Part 4: Computing Attention Scores
# How similar are words? (dot product)
query = torch.tensor([1.0, 1.0]) # What we're looking for
key1 = torch.tensor([1.0, 0.0]) # "I"
key2 = torch.tensor([0.0, 1.0]) # "love"
score1 = torch.dot(query, key1) # 1.0
score2 = torch.dot(query, key2) # 1.0
Theory: Attention scores measure how well a query matches each key.
Part 5: The Q, K, V Concept
# Three roles for each word:
# Q (Query): "What am I looking for?"
# K (Key): "What do I represent?"
# V (Value): "What information do I carry?"
query = torch.tensor([1.0, 0.0]) # Looking for subject
keys = torch.tensor([[1.0, 0.0], # "I" - matches query well
[0.0, 1.0]]) # "love" - doesn't match
values = torch.tensor([[2.0, 3.0], # "I" carries this info
[1.0, 4.0]]) # "love" carries this info
Intuition: Query asks "what do I need?", Keys answer "what do I offer?", Values provide the actual information.
Part 6: One-Line Attention
# Complete attention in one line
attention_output = torch.sum(F.softmax(torch.mv(keys, query), dim=0).unsqueeze(1) * values, dim=0)
What it does: Computes scores (query·keys), applies softmax, weights the values.
Part 7: Self-Attention Intuition
# In self-attention, each word can attend to every other word
sentence = ["The", "cat", "sat"]
# "cat" might attend to "sat" (what did the cat do?)
# "sat" might attend to "cat" (who sat?)
Key insight: Words can look at each other to understand relationships and context.

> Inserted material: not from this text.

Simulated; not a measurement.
{"film": "amorphous In–Ga–Zn oxide (In:Ga:Zn = 1:3:6)", "defect": "an oxygen vacancy", "method": "Plane-wave PAW DFT in VASP 6.6.1, with the potentials In_d, Ga_d_GW, Zn, O and H, at 450 eV, in a periodic amorphous cell of about 72 metal atoms, made self-consistent at the one k-point (¼, ¼, ¼). Each run begins with a rough one in PBEsol, which in a charged cell gives a BRMIX warning, as it starts from neutral atoms. Every run is a single point at a structure that r²SCAN relaxed in our DFT code, in a cell that a learned potential had quenched. A defect's structure is a minimum from a search about one site. It needn't be the lowest there, nor its charge the stable one. The cell has one defect for about 100 O, and a uniform background cancels any charge. Its O are matched to the perfect film's by the least movement, which also names any vacant site, and a distance from the defect is from the nearest of that site and its H. r²SCAN and LAK are meta-GGAs, and HSE06 is a screened hybrid. A quadrupole coupling, as NMR sees it, is C_Q = eQV_zz/h, where V_zz is the largest principal value in size of the electric field gradient at the nucleus, with the atoms at rest and no spin. η is that tensor's asymmetry, from 0 to 1, and near 1 the sign of C_Q means little. Q is 2.85783 for ²H, −25.58 for ¹⁷O, 772 for ¹¹⁵In, 107 for ⁷¹Ga and 122 for ⁶⁷Zn, in mb (Pyykkö, Mol. Phys. 116, 1328, 2018), the last good to 8%. The cores are frozen, so their polarisation is left out. The atoms described are any H, any hydroxyl's O, the nearest metal to any H on metal and, where electrons are trapped, the nearby metal or pair of metals whose spheres gain most s electrons in r²SCAN. Beside an H, those must also match the metals that hold the electrons in our DFT code. In a few per cent of traps, the second metal so chosen holds little of them. If that leaves no O or no metal, the most changed one is added, which is that within 4 Å whose 1s level the defect moves most, up or down. In, Ga and Zn count as bonded to O within 2.65, 2.35 and 2.5 Å, and to H within 2.45, 2.2 and 2.25, and H to O within 1.3.", "film's_making": "The film is modelled by 8 cubic, periodic and stoichiometric cells of 154 atoms, with no surface and no hydrogen of their own. A learned potential cooled each from a melt, at 10 K/ps from 1,900 to 700 K, at no pressure. r²SCAN relaxed the cells to zero pressure, though a cube keeps a shear stress of about 1 GPa, and aged them: it put a vacancy (neutral, and +2) or a proton at each O, or a hydride beside each metal atom, relaxed, undid that and relaxed again, and kept any form that was over 0.04 eV lower with no O–O or metal–metal bond. A wider search can still find lower ones. A sputtered or ALD film isn't made so, and its structure may differ.", "known_errors": "Against PySCF's r²SCAN with all electrons in 11 small molecules, the gradients at In, Ga and Zn were on average 10 to 12% too small with the usual potentials, and 2 to 4% with semicore ones, which free the next s and p shells. With either they were about 4% too small at O, and 3% too large at H. In four cells of amorphous InGaZnO₄, semicore potentials raised In's by 10%, Ga's by 9% and Zn's by 4%. No value here is corrected for that. In five defects' cells with the usual potentials, a cutoff of 600 eV or four k-points moved an element's in r²SCAN by under 1% on average. No larger cell was tried, and no second code has repeated a film.", "lab_check": "Against seven measured couplings of Zn, Ga and O in crystalline oxides and hydroxides, r²SCAN's median miss was 20%, which misses our bar of 15%, LAK's 20% and HSE06's 18%. r²SCAN's were 20 to 26% too small at three Ga, 43% at the one Zn, and up to 17% too large at three O. With semicore potentials, which we tried afterwards, its median miss was 18%. We found none at In or H, or in a film.", "series": "Quadrupole couplings: oxygen vacancies in amorphous In–Ga–Zn oxide (In:Ga:Zn = 1:3:6)", "cell": {"name": "cell 3, site 127", "atoms_with_no_defect": "In7 Ga21 Zn42 O84", "side_Å": 12.53, "film's_density_g/cm³": 5.44}, "charge": "0", "metals_about_the_vacant_site_in_the_perfect_film": "InZn2", "atoms_within_4_Å_of_the_defect_or_described_below,_by_their_numbers_in_this_cell,_xyz_in_Å": "the vacant site: 0.00 0.00 0.00; Zn 65: 0.64 1.20 -0.92; Zn 53: -1.43 0.67 0.75; In 2: 1.51 -0.62 1.00; O 90: -2.70 0.67 -0.70; O 136: 1.83 -2.10 -0.76; O 82: -1.83 -0.51 2.26; Zn 61: 1.04 -1.29 -2.45; Zn 48: -2.29 -1.08 -1.60; O 139: 0.74 1.21 2.69; O 93: 2.01 0.49 -2.32; O 151: 1.14 2.90 0.09; O 87: -0.50 2.26 -2.16; O 150: 0.18 -2.70 1.71; Zn 28: -1.62 -2.34 1.48; O 146: -0.79 -1.73 -2.63; Ga 20: 0.27 2.76 1.73; O 72: -1.55 2.48 1.56; O 96: 3.29 0.41 0.28; O 128: -2.40 -2.65 -0.40; Zn 43: 0.78 -3.53 -0.01; Zn 50: -0.58 0.14 3.70; O 81: 2.62 -1.35 2.61", "nuclei": [{"nucleus": "¹⁷O of atom 151", "is": "the most changed O within 4 Å", "neighbours_(and_how_many_O_each_metal_has)": "Ga at 1.85 Å (4 O), Zn at 2.01 Å (4 O), Zn at 2.04 Å (3 O), Zn at 2.29 Å (4 O)", "from_the_defect_Å": 3.11, "in_the_perfect_film": "Ga at 1.83 Å (4 O), Zn at 1.95 Å (4 O), Zn at 1.95 Å (4 O)", "moved_from_there_Å": 0.16, "in_the_perfect_film_in_r²SCAN": {"C_Q_MHz": 4.61, "η": 0.53}, "C_Q_MHz": {"r²SCAN": 3.02, "LAK": 2.68, "HSE06": 3.21}, "η": {"r²SCAN": 0.77, "LAK": 0.85, "HSE06": 0.76}}, {"nucleus": "¹¹⁵In of atom 2", "is": "a metal with a share of the trapped electrons", "neighbours": "O at 2.09, 2.18, 2.32, 2.57 and 2.61 Å; nearest metal Zn at 2.78 Å", "from_the_defect_Å": 1.91, "in_the_perfect_film": "O at 2.05, 2.06, 2.18, 2.26 and 2.44 Å; nearest metal Zn at 3.09 Å", "moved_from_there_Å": 0.2, "s_electrons_gained_in_r²SCAN": 0.08, "in_the_perfect_film_in_r²SCAN": {"C_Q_MHz": -374, "η": 0.41}, "C_Q_MHz": {"r²SCAN": -314, "LAK": -322, "HSE06": -334}, "η": {"r²SCAN": 0.43, "LAK": 0.41, "HSE06": 0.42}}, {"nucleus": "⁶⁷Zn of atom 65", "is": "a metal with a share of the trapped electrons", "neighbours": "O at 1.98, 2.04 and 2.08 Å; nearest metal Zn at 2.71 Å", "from_the_defect_Å": 1.64, "in_the_perfect_film": "O at 1.95, 1.95, 1.98 and 2.03 Å; nearest metal Zn at 2.88 Å", "moved_from_there_Å": 0.31, "s_electrons_gained_in_r²SCAN": 0.05, "in_the_perfect_film_in_r²SCAN": {"C_Q_MHz": 15.8, "η": 0.18}, "C_Q_MHz": {"r²SCAN": 12.9, "LAK": 13.2, "HSE06": 13.5}, "η": {"r²SCAN": 0.63, "LAK": 0.74, "HSE06": 0.71}}], "other_atoms_within_4_Å": {"columns": "the atom (and its neighbours), its distance from the defect in Å, C_Q in MHz in the perfect film in r²SCAN, the same here in r²SCAN, LAK and HSE06, and η here in r²SCAN", "rows": ["Zn 53 (3 O, was 4 O) 1.75 13.0 14.2 -13.7 -14.2 0.97", "O 90 (InZn3) 2.87 -2.09 -2.98 -2.78 -3.08 0.72", "O 136 (In2Zn2) 2.89 -2.70 -3.04 -2.85 -3.27 0.68", "O 82 (GaZn3) 2.95 1.40 2.14 1.95 2.23 0.33", "Zn 61 (4 O) 2.96 -19.4 -18.3 -18.6 -19.0 0.09", "Zn 48 (4 O) 3.00 -17.4 -16.2 -16.5 -17.0 0.54", "O 139 (InGaZn2, was GaZn2) 3.04 2.28 -2.36 -2.26 -2.49 0.89", "O 93 (Ga2Zn2) 3.11 -1.95 -2.27 -2.17 -2.36 0.77", "O 87 (InZn3) 3.16 -1.80 1.46 1.31 1.59 0.80", "O 150 (InGaZn2) 3.20 -2.11 -2.20 -2.11 -2.28 0.29", "Zn 28 (4 O) 3.21 19.5 -20.1 20.4 -20.7 1.00", "O 146 (GaZn2) 3.25 5.81 5.97 5.63 6.12 0.10", "Ga 20 (4 O) 3.27 9.1 8.6 8.6 9.0 0.21", "O 72 (Ga2Zn) 3.32 5.22 5.21 4.84 5.42 0.78", "O 96 (InGaZn) 3.33 5.23 5.14 4.81 5.36 0.51", "O 128 (GaZn3) 3.59 -2.24 -2.02 -1.95 -2.12 0.71", "Zn 43 (4 O) 3.62 24.4 24.7 25.1 25.1 0.57", "Zn 50 (4 O) 3.75 14.3 -13.8 -13.8 -14.4 0.97", "O 81 (In2Zn2) 3.94 2.25 2.23 2.06 2.40 0.88"]}, "run_times": ["r²SCAN ground state, with core levels and field gradients, in VASP, 2 runs (153 to 154 atoms): 355 to 504 s each on 16 vCPUs (AMD EPYC).", "LAK ground state, with core levels and field gradients, in VASP (153 atoms): 609 s on 16 vCPUs (AMD EPYC).", "HSE06 ground state, with core levels and field gradients, in VASP (153 atoms): 2,249 s on 16 vCPUs (AMD EPYC)."]}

Part 8: Multi-Head Attention (Simple)
# Multiple "attention heads" look for different things
head1_query = torch.tensor([1.0, 0.0]) # Looking for subjects
head2_query = torch.tensor([0.0, 1.0]) # Looking for actions
# Each head focuses on different aspects
Why multiple heads: Different heads can specialize in different types of relationships (subject-verb, adjective-noun, etc.).
Part 9: Scaling Up
# Real sentences have many words
seq_len = 10 # 10 words in sentence
d_model = 64 # Each word is 64-dimensional vector
# Q, K, V matrices transform word vectors
Q = torch.randn(seq_len, d_model) # Queries for each word
K = torch.randn(seq_len, d_model) # Keys for each word
V = torch.randn(seq_len, d_model) # Values for each word
Scale: Real models use hundreds of dimensions and thousands of words.
Part 10: Attention Matrix
# Attention scores between all word pairs
attention_scores = torch.mm(Q, K.transpose(0, 1)) # [10, 10] matrix
attention_weights = F.softmax(attention_scores, dim=1) # Each row sums to 1
# Row i, column j = how much word i attends to word j
Visualization: Each row shows where one word "looks" in the sentence.

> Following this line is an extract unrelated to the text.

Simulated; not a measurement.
{"formula": "Ag5Bi2F12", "space_group": "C2/m", "property": "refractive index and optical absorption", "method": {"name": "r²SCAN by independent particles, moved to HSE06's gap, without excitons, local fields, phonons or spin–orbit coupling", "program": "dft", "known_error": "We have no test on magnets, and in our tests on 54 other crystals with direct gaps over 1.2 eV, it missed the refractive index measured below the gap by 3% on average."}, "notes": ["The onsets share the error of HSE06's gap. We have no test on such magnets, and in our tests on 44 magnetic insulators of 3d metals HSE06 missed the measured gap by 0.7 eV on average.", "Coordinates of k are in the reciprocal axes of the conventional cell.", "The remaining notes are on the crystal's structure and ground state.", "r²SCAN can choose the wrong magnetic order, or give one to a crystal that really has none."], "caution": "Some of these results are doubtful; see the notes after them.", "structure": {"cell": {"a": 7.981, "b": 7.58, "c": 9.079, "beta": 95.97}, "sites": [["Ag", "2a", 0, 0, 0], ["Ag", "4i", 0.3126, 0, 0.1668], ["Ag", "4i", 0.3135, 0, 0.8475], ["Bi", "4h", 0, 0.2416, 0.5], ["F", "4i", -0.0847, 0, 0.3635], ["F", "4i", 0.4566, 0, 0.6419], ["F", "8j", 0.1052, 0.2209, -0.1067], ["F", "8j", 0.2692, 0.3125, 0.6388]], "relaxed_in": "r²SCAN", "starting_structure": "a calculated one from the Alexandria database"}, "values": {"refractive_index_at_long_wavelengths": 2.27, "electronic_permittivity": 5.15, "refractive_index_at_589_nm": 1.1, "refractive_index_at_589_nm_by_polarisation": {"along b": 0.64, "at 31° from a": 1.16, "at 37° from c": 1.91}, "birefringence_at_long_wavelengths": 0.666, "birefringence_at_589_nm": 1.269, "abbe_number": null, "onset_of_direct_absorption_at_1_per_μm_eV": 1.42, "onset_above_band_gap_eV": 0.04, "onset_of_direct_absorption_at_10_per_μm_eV": 1.49, "direct_absorption_at_589_nm_per_μm": 9.3, "efficiency_of_an_ideal_solar_cell_0.5_μm_thick_by_direct_absorption_percent": 31.8}, "ground_state": {"method": "r²SCAN", "program": "dft", "energy_above_hull_meV_per_atom": 78, "magnetic_order": "ferromagnetic", "kind_of_order_is_decided_in_this_method": false}, "notes_on_the_results": {"notes": ["Every transition is moved up by 0.82 eV, which makes the least direct gap 1.42 eV, as in HSE06. The band gap in HSE06 is 1.38 eV, and without a phonon or the flip of a spin nothing is absorbed between the two.", "The transition across r²SCAN's least direct gap, at a point near k = (0, 0.11, 0), is weak: its Kane energy 2|p|²/m is 0.08 eV, as a mean over polarisations. No transition at that point up to 3.0 eV higher has a mean Kane energy of 1 eV. But absorption is strong just above that gap, so the transition across the least direct gap doesn't describe the edge.", "The polarisations' onsets lie close together: their spread, from where one reaches 1 per μm to where all do, is 0.02 eV.", "Up to 8 eV, the mean ε₂, smoothed by 0.1 eV, has peaks of 9.0 at 1.7 eV, 0.93 at 3.0 eV and 2.0 at 5.4 eV.", "Light of 589 nm lies above the direct gap, so the index there is the real part of a complex one, which we haven't tested and which can change fast with the wavelength. The mean index rises by 0.7434 from 656 to 486 nm, for an Abbe number of 0.2, which doesn't count, since the crystal absorbs at or near those wavelengths.", "Sunlight (AM1.5G) offers 33.7 mA/cm² above the band gap of 1.38 eV, of which a film 500 nm thick on a mirror, with no reflection at its front, absorbs 31.9. With only the radiative loss of a perfect absorber with that gap, a film's efficiency would be 31.8%. That is as uncertain as the absorption near the edge.", "The shift exceeds the gap that it corrects, so the strength of the absorption near the edge is uncertain. Where that absorption is strong, the index is uncertain too, even at long wavelengths. In a magnet one shift for all transitions is crude, and those within an ion's own shell, which colour many such crystals, are missing. If p, d or f levels of Bi form a band edge, spin–orbit coupling mixes them, which can brighten a weak or forbidden transition, though not one that parity forbids.", "The remaining notes are on the crystal's structure and ground state.", "The crystal's relaxation moved far from the starting structure.", "The magnetic order is undecided, since the lowest states are too close to rank with confidence.", "The gap depends on the order: in r²SCAN and on the same k-points, another state, with opposed spins and no net moment, has a gap that is 0.06 eV wider.", "Without a U, the gap in r²SCAN of a compound with moments on an open d shell can be several times too narrow."]}, "run_times": {"this_property": ["HSE06 single point with band energies (19 atoms, 30 k-points, bands at 9 k-points, spin-polarised): 55 s on 16 vCPUs (AMD EPYC).", "r²SCAN single point with independent-particle optics (19 atoms, 144 k-points, 164 bands, k·p interpolation between the k-points, spin-polarised): 78 s on 16 vCPUs (AMD EPYC).", "r²SCAN single point with independent-particle optics (19 atoms, 144 k-points, 1 k-point for the optics, 25 empty bands, spin-polarised): 46 s on 16 vCPUs (AMD EPYC).", "Together these used 48 vCPU-minutes."]}}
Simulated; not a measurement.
{"film": "amorphous In–Ga–Zn oxide (In:Ga:Zn = 1:4:1)", "defect": "an oxygen vacancy", "method": "Plane-wave PAW DFT in VASP 6.6.1, with the potentials In_d, Ga_d_GW, Zn, O and H, at 450 eV, in a periodic amorphous cell of about 72 metal atoms, made self-consistent at the one k-point (¼, ¼, ¼). Each run begins with a rough one in PBEsol, which in a charged cell gives a BRMIX warning, as it starts from neutral atoms. Every run is a single point at a structure that r²SCAN relaxed in our DFT code, in a cell that a learned potential had quenched. A defect's structure is a minimum from a search about one site. It needn't be the lowest there, nor its charge the stable one. The cell has one defect for about 100 O, and a uniform background cancels any charge. Its O are matched to the perfect film's by the least movement, which also names any vacant site, and a distance from the defect is from the nearest of that site and its H. r²SCAN and LAK are meta-GGAs, and HSE06 is a screened hybrid. A quadrupole coupling, as NMR sees it, is C_Q = eQV_zz/h, where V_zz is the largest principal value in size of the electric field gradient at the nucleus, with the atoms at rest and no spin. η is that tensor's asymmetry, from 0 to 1, and near 1 the sign of C_Q means little. Q is 2.85783 for ²H, −25.58 for ¹⁷O, 772 for ¹¹⁵In, 107 for ⁷¹Ga and 122 for ⁶⁷Zn, in mb (Pyykkö, Mol. Phys. 116, 1328, 2018), the last good to 8%. The cores are frozen, so their polarisation is left out. The atoms described are any H, any hydroxyl's O, the nearest metal to any H on metal and, where electrons are trapped, the nearby metal or pair of metals whose spheres gain most s electrons in r²SCAN. Beside an H, those must also match the metals that hold the electrons in our DFT code. In a few per cent of traps, the second metal so chosen holds little of them. If that leaves no O or no metal, the most changed one is added, which is that within 4 Å whose 1s level the defect moves most, up or down. In, Ga and Zn count as bonded to O within 2.65, 2.35 and 2.5 Å, and to H within 2.45, 2.2 and 2.25, and H to O within 1.3.", "film's_making": "The film is modelled by 8 cubic, periodic and stoichiometric cells of 174 atoms, with no surface and no hydrogen of their own. A learned potential cooled each from a melt, at 10 K/ps from 1,900 to 700 K, at no pressure. r²SCAN relaxed the cells to zero pressure, though a cube keeps a shear stress of about 1 GPa, and aged them: it put a vacancy (neutral, and +2) or a proton at each O, or a hydride beside each metal atom, relaxed, undid that and relaxed again, and kept any form that was over 0.04 eV lower with no O–O or metal–metal bond. A wider search can still find lower ones. A sputtered or ALD film isn't made so, and its structure may differ.", "known_errors": "Against PySCF's r²SCAN with all electrons in 11 small molecules, the gradients at In, Ga and Zn were on average 10 to 12% too small with the usual potentials, and 2 to 4% with semicore ones, which free the next s and p shells. With either they were about 4% too small at O, and 3% too large at H. In four cells of amorphous InGaZnO₄, semicore potentials raised In's by 10%, Ga's by 9% and Zn's by 4%. No value here is corrected for that. In five defects' cells with the usual potentials, a cutoff of 600 eV or four k-points moved an element's in r²SCAN by under 1% on average. No larger cell was tried, and no second code has repeated a film.", "lab_check": "Against seven measured couplings of Zn, Ga and O in crystalline oxides and hydroxides, r²SCAN's median miss was 20%, which misses our bar of 15%, LAK's 20% and HSE06's 18%. r²SCAN's were 20 to 26% too small at three Ga, 43% at the one Zn, and up to 17% too large at three O. With semicore potentials, which we tried afterwards, its median miss was 18%. We found none at In or H, or in a film.", "series": "Quadrupole couplings: oxygen vacancies in amorphous In–Ga–Zn oxide (In:Ga:Zn = 1:4:1)", "cell": {"name": "cell 2, site 112", "atoms_with_no_defect": "In12 Ga48 Zn12 O102", "side_Å": 12.82, "film's_density_g/cm³": 5.53}, "charge": "+2", "metals_about_the_vacant_site_in_the_perfect_film": "InGa2", "atoms_within_4_Å_of_the_defect_or_described_below,_by_their_numbers_in_this_cell,_xyz_in_Å": "the vacant site: 0.00 0.00 0.00; Ga 53: 0.47 1.32 -1.52; Ga 12: -2.03 0.73 0.69; O 86: 1.46 1.82 0.03; Ga 22: 0.90 1.57 1.78; O 123: -1.41 2.04 -0.62; O 109: -1.80 -0.88 1.68; O 145: 1.12 -0.15 2.43; O 153: -2.53 -0.47 -0.83; O 164: 1.67 -0.03 -2.18; O 125: -0.92 1.76 1.90; O 142: -0.52 -2.45 -1.25; O 169: -0.90 0.54 -2.66; In 7: 1.61 -1.97 -1.41; Ga 47: -0.28 -1.36 2.58; Ga 33: -1.58 -1.29 -2.28; O 115: 2.00 -2.47 0.54; Ga 26: -2.64 1.43 -2.18; O 155: -0.07 -3.11 2.14; O 98: 0.94 3.05 -2.15; In 1: -3.42 -1.86 0.71", "nuclei": [{"nucleus": "¹⁷O of atom 86", "is": "the most changed O within 4 Å", "neighbours_(and_how_many_O_each_metal_has)": "Ga at 1.85 Å (4 O), Ga at 1.91 Å (5 O), Ga at 2.05 Å (5 O)", "from_the_defect_Å": 2.34, "in_the_perfect_film": "Ga at 1.83 Å (4 O), Ga at 1.87 Å (5 O), Ga at 1.97 Å (6 O)", "moved_from_there_Å": 0.23, "in_the_perfect_film_in_r²SCAN": {"C_Q_MHz": -4.72, "η": 0.81}, "C_Q_MHz": {"r²SCAN": 5.71, "LAK": 5.4, "HSE06": 5.88}, "η": {"r²SCAN": 0.23, "LAK": 0.22, "HSE06": 0.25}}, {"nucleus": "⁷¹Ga of atom 53", "is": "the most changed metal within 4 Å", "neighbours": "O at 1.89, 1.91, 1.92, 1.94 and 2.20 Å; nearest metal Ga at 3.00 Å", "from_the_defect_Å": 2.07, "in_the_perfect_film": "O at 1.90, 1.91, 1.97, 2.04, 2.08 and 2.16 Å; nearest metal In at 2.96 Å", "moved_from_there_Å": 0.22, "in_the_perfect_film_in_r²SCAN": {"C_Q_MHz": -21.4, "η": 0.68}, "C_Q_MHz": {"r²SCAN": 18.5, "LAK": 18.6, "HSE06": 19.1}, "η": {"r²SCAN": 0.8, "LAK": 0.8, "HSE06": 0.81}}], "other_atoms_within_4_Å": {"columns": "the atom (and its neighbours), its distance from the defect in Å, C_Q in MHz in the perfect film in r²SCAN, the same here in r²SCAN, LAK and HSE06, and η here in r²SCAN", "rows": ["Ga 12 (5 O, was 6 O) 2.27 -6.4 7.9 7.9 8.1 0.76", "Ga 22 (4 O) 2.54 17.4 -7.1 -7.0 -7.2 0.96", "O 123 (Ga4) 2.56 -2.89 -2.18 -2.14 -2.21 0.82", "O 109 (InGa2) 2.62 -4.52 4.94 4.59 5.16 0.57", "O 145 (InGa2) 2.68 5.86 5.71 5.34 5.90 0.42", "O 153 (InGa3, was InGa2) 2.70 4.91 4.52 4.25 4.72 0.63", "O 164 (InGa2) 2.75 5.59 6.27 5.97 6.42 0.41", "O 125 (Ga3) 2.75 5.17 5.72 5.46 5.85 0.46", "O 142 (InGa2) 2.80 3.47 5.06 4.78 5.22 0.39", "O 169 (Ga4) 2.86 2.43 2.76 2.69 2.79 0.62", "In 7 (5 O) 2.91 91 -152 -152 -157 0.64", "Ga 47 (4 O) 2.93 22.6 17.7 17.7 18.3 0.51", "Ga 33 (5 O) 3.06 -17.8 -16.6 -16.8 -17.1 0.50", "O 115 (InGa2) 3.23 6.69 5.78 5.45 5.93 0.39", "Ga 26 (6 O, was 5 O) 3.71 -19.9 -20.1 -20.2 -20.8 0.59", "O 155 (Ga2Zn) 3.78 -5.80 -5.63 -5.36 -5.82 0.83", "O 98 (Ga3Zn) 3.84 2.82 2.97 2.86 3.09 0.61", "In 1 (5 O) 3.96 -259 -241 -240 -254 0.63"]}, "run_times": ["r²SCAN ground state, with core levels and field gradients, in VASP, 2 runs (173 to 174 atoms): 696 to 726 s each on 16 vCPUs (AMD EPYC, Intel Xeon).", "LAK ground state, with core levels and field gradients, in VASP (173 atoms): 988 s on 16 vCPUs (AMD EPYC).", "HSE06 ground state, with core levels and field gradients, in VASP (173 atoms): 5,550 s on 16 vCPUs (AMD EPYC)."]}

Part 11: Why Attention Works
# Traditional RNN: Information flows sequentially
# Word 1 → Word 2 → Word 3 → Word 4
# Attention: All words can interact directly
# Word 1 ↔ Word 2 ↔ Word 3 ↔ Word 4
Advantage: No information loss over long distances, parallel processing.
Part 12: Putting It All Together
# Complete self-attention step by step
def simple_attention(X):
Q = X # Queries (simplified)
K = X # Keys
V = X # Values
scores = torch.mm(Q, K.transpose(0, 1)) # Compute similarities
weights = F.softmax(scores, dim=1) # Convert to probabilities
output = torch.mm(weights, V) # Weighted combination
return output
# Usage
word_vectors = torch.randn(5, 8) # 5 words, 8 dimensions each
attended_vectors = simple_attention(word_vectors)

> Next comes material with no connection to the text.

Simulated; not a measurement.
{"formula": "V4O3F9", "space_group": "P1", "property": "orbital make-up of the electronic states", "method": {"name": "r²SCAN+U (U = 1 eV on V), with Löwdin's projections of the states", "program": "our DFT code", "known_error": "In our tests on eleven compounds of Cr to Ni, VASP's U, which acts on other orbitals than our DFT code's, gave the d states 1 to 9 points more of the valence edge, in one made the lowest empty state another band's, and moved the d states' centre up by up to 0.4 eV and the anion's p down by up to 0.6 in the five where those were compared, while another choice of orbitals often changes a share by 10 to 60% of itself."}, "notes": ["Our DFT code projects the states on free atoms' orbitals, made orthogonal by Löwdin's method, and our own script averages over energy, so counts and shares are approximate.", "A shell's centre is the mean energy of the middle 80% of its filled states, over all its element's atoms, and its marks are the means around their 10% and 90% points. Its count includes its share of the bonds, so a formally empty shell has one too.", "What a shell has below the lowest energy that is counted, as in the 2s bands of N, O and F, is left out, so its count can be short.", "Energies are from the valence-band top, and states are counted down to −12 eV. A shell may have gaps between its marks, so its centre is a mean and needn't be a level. Weight in a distant band can pull a mark far out, and the centre too.", "The U lowers the filled states of the shell that it acts on and raises the empty ones, so these figures depend on its size.", "The shares of the highest filled and the lowest empty state are means over any states that are degenerate with them. Those within 0.3 eV can differ, since a flatter band nearby can outweigh that state.", "The rest of the states lies in shells that aren't named, such as most elements' outer s, or in no orbital, as between the atoms. Most metals' empty p shells aren't projected on, so their neighbours' counts and shares take in part of that weight.", "The remaining notes are on the crystal's structure and ground state.", "In our tests on five chlorides and bromides, the gap in r²SCAN with a U was up to 1.5 eV too narrow. We have tested no fluoride, whose gap may be several eV too narrow.", "r²SCAN+U can choose the wrong magnetic order, or give one to a crystal that really has none."], "caution": "The crystal's structure or ground state is in some doubt; see the notes after the results.", "values": {"filled_shells": {"V 3d": {"electrons_per_atom": 2.9, "centre_eV": -3.55, "lower_mark_eV": -6.6, "upper_mark_eV": -0.3}, "O 2p": {"electrons_per_atom": 4.6, "centre_eV": -3.99, "lower_mark_eV": -5.9, "upper_mark_eV": -2.7}, "F 2p": {"electrons_per_atom": 5.6, "centre_eV": -4.96, "lower_mark_eV": -6.7, "upper_mark_eV": -3.4}}, "shares_within_0.3_eV_of_the_valence_band_top_percent": {"V 3d": 81, "F 2p": 14, "O 2p": 4, "the rest": 1}, "shares_within_0.3_eV_of_the_conduction_band_bottom_percent": {"V 3d": 87, "F 2p": 9, "O 2p": 3, "the rest": 1}, "shares_of_the_highest_filled_state_percent": {"V 3d": 80, "F 2p": 14, "O 2p": 4, "the rest": 1}, "shares_of_the_lowest_empty_state_percent": {"V 3d": 89, "F 2p": 7, "O 2p": 3, "the rest": 1}}, "structure": {"cell": {"a": 5.121, "b": 5.287, "c": 17.101, "alpha": 88.97, "beta": 81.78, "gamma": 61.18}, "sites": [["V", "1a", 0, 0, 0], ["V", "1a", 0.0047, 0.5281, 0.4982], ["V", "1a", 0.2401, 0.3974, 0.1293], ["V", "1a", 0.2696, 0.8754, 0.6306], ["V", "1a", 0.5294, 0.2969, 0.7506], ["V", "1a", 0.5506, 0.7617, 0.2524], ["V", "1a", 0.767, 0.6456, 0.8753], ["V", "1a", 0.7753, 0.1082, 0.3774], ["O", "1a", 0.3066, 0.6059, 0.6865], ["O", "1a", 0.6739, 0.4643, 0.7935], ["O", "1a", 0.6839, 0.9458, 0.2932], ["O", "1a", 0.8268, 0.8015, 0.4419], ["O", "1a", 0.8648, 0.8229, 0.958], ["O", "1a", 0.8814, 0.5754, 0.1679], ["F", "1a", 0.1876, 0.4205, 0.8361], ["F", "1a", 0.1942, 0.9085, 0.336], ["F", "1a", 0.1991, 0.2171, 0.0393], ["F", "1a", 0.2164, 0.7132, 0.5378], ["F", "1a", 0.2327, 0.2031, 0.5635], ["F", "1a", 0.2497, 0.697, 0.0637], ["F", "1a", 0.3155, 0.0488, 0.1841], ["F", "1a", 0.3328, 0.087, 0.7094], ["F", "1a", 0.348, 0.8718, 0.915], ["F", "1a", 0.3509, 0.3212, 0.4163], ["F", "1a", 0.3745, 0.5309, 0.2118], ["F", "1a", 0.6917, 0.1757, 0.0896], ["F", "1a", 0.701, 0.6924, 0.5906], ["F", "1a", 0.7409, 0.4299, 0.3167], ["F", "1a", 0.7414, 0.9393, 0.8055], ["F", "1a", 0.7911, 0.3506, 0.9446], ["F", "1a", 0.8374, 0.1147, 0.6593], ["F", "1a", 0.8436, 0.2922, 0.4679]], "relaxed_in": "r²SCAN+U (U = 1 eV on V)", "starting_structure": "a calculated one from the Materials Project"}, "ground_state": {"method": "r²SCAN+U", "program": "our DFT code", "energy_above_hull_meV_per_atom": 3, "magnetic_order": "ferrimagnetic", "kind_of_order_is_decided_in_this_method": false}, "notes_on_the_results": {"notes": ["The remaining notes are on the crystal's structure and ground state.", "The magnetic order is undecided, since the lowest states are too close to rank with confidence.", "The electrons with a U may settle in several states, and this is the lowest that a search found in this cell."]}, "run_times": {"this_property": ["Our DFT code, r²SCAN+U single point with density of states (32 atoms, 147 k-points, 624-point k-mesh for the density of states, spin-polarised): 25 min on 16 vCPUs (Intel Xeon)."]}}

Result: Each word vector is now updated with information from all other words, weighted by attention.
Key Takeaways
- Attention = Weighted Average: Focus more on important parts
- Q·K = Similarity: How well query matches key
- Softmax = Probability: Convert scores to weights that sum to 1
- Weighted V = Output: Combine values using attention weights
- Self-Attention = Words talking to each other: Every word can attend to every other word
This foundation prepares you for transformer models, which are built entirely on attention mechanisms!
Understanding Attention: From Words to Vectors
1. Word Embeddings - The Foundation
import torch
import torch.nn as nn
import torch.nn.functional as F
# Sample sentence: "The cat sat on the mat"
vocab = {"<pad>": 0, "the": 1, "cat": 2, "sat": 3, "on": 4, "mat": 5}
sentence = [1, 2, 3, 4, 1, 5] # token IDs
# Create embeddings
vocab_size = len(vocab)
embed_dim = 64
embedding = nn.Embedding(vocab_size, embed_dim)
# Convert tokens to vectors
tokens = torch.tensor(sentence)
embeddings = embedding(tokens)
print(f"Shape: {embeddings.shape}") # [6, 64]
print(f"'cat' vector: {embeddings[1][:8]}...") # First 8 dimensions
Each word becomes a 64-dimensional vector that captures semantic meaning.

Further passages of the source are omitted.